Our pneumatic imagination needs a little help. Paul, I think, offers such. The Spirit appears in practically every chapter of Paul’s letters, and saturates his theology. While “God in Christ” is the center of Paul’s theology, the Spirit is a living, enabling, and enriching presence that connects redeemed humanity with the Redeemer God. We have access, Paul says, to God in Christ “by the Spirit” (Ephesians 2:18).

Without some understanding of the Spirit, then, our experience of God remains in a conceptual wasteland. That is not only lamentable but dangerous. Spiritual discernment entails that we “see” the Spirit at work in our lives or else we will mistake other spirits for the Holy Spirit.

So, what does Paul offer us by way of a conceptual landscape that will help identify the Spirit in our lives. I “see” in Paul a three-fold typology for thinking about the Spirit’s work. This typology is not a box in which to enclose the Spirit, nor is it a gizmo to manipulate the Spirit. Rather, it is a tool to unmask our eyes so that we might “see” what the Spirit is doing–to recognize the Spirit in our lives.


The Spirit’s foundational function is to facilitate communion between God and us. Our communion with God is the “communion of the Holy Spirit” (2 Corinthians 13:12).

Jesus did not leave us as orphans; instead, God poured out the Holy Spirit upon the church. This out-pouring is the gifting of God’s presence among us. We are inhabited by God through the Spirit (Ephesians 2:22); we are the temple of the Holy Spirit (2 Corinthians 6:19). The Spirit is the one through whom we experience God in the present. The Spirit’s presence enables our communion with God; more than that, communion in the Spirit is communion with God.

This presence, which is the fulfillment of God’s presence in the temple in Israel and anticipates the fullness of divine presence in the new heaven and new earth, is how we now live in fellowship with God. We worship in the Spirit (Philippians 3:3), we pray in the Spirit (Ephesians 6:18), and we are washed in the Spirit (1 Corinthians 6:11).  We are “in the Spirit because the Spirit of God dwells” in us (Romans 8:9). The Spirit is the air we breathe, and every breath is communion with God.
────
## Required tasks
**1)** List every passage from Ephesians, by chapter and verse, that is cited in the text on Paul and the Spirit.
**2)** Does the text on Paul and the Spirit agree with each statement below? Reply yes or no for each and quote the words that decide it.
(a) The Spirit is mentioned in only a few chapters of Paul's letters.
(b) The typology is meant to enclose the Spirit in a box.
(c) God poured out the Holy Spirit upon the church.
**3)** According to the text on Paul and the Spirit, what is the Spirit's foundational function?

## Supplied information
────
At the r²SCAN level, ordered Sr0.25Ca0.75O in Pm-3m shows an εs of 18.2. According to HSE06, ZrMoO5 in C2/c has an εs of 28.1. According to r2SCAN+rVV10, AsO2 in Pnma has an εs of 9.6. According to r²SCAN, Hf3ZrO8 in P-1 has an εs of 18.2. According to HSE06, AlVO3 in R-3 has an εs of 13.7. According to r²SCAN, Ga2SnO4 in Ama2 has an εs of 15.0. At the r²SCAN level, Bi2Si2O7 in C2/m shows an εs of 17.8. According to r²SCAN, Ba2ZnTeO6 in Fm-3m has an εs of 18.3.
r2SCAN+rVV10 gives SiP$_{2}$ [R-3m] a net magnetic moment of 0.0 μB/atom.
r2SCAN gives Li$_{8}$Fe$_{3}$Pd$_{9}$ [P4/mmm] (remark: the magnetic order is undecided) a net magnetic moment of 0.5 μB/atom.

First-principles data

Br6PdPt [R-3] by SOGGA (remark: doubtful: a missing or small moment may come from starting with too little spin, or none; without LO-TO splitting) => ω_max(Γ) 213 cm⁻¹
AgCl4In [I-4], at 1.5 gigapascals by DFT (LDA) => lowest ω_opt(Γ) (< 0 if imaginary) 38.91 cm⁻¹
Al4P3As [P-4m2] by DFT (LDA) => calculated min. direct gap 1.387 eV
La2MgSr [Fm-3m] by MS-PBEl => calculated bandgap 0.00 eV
────
## Solutions by task
**1)**
- Ephesians 2:18
- Ephesians 2:22
- Ephesians 6:18

**2)**
(a) No: "The Spirit appears in practically every chapter of Paul’s letters"
(b) No: "This typology is not a box in which to enclose the Spirit"
(c) Yes: "God poured out the Holy Spirit upon the church"

**3)** To facilitate communion between God and us.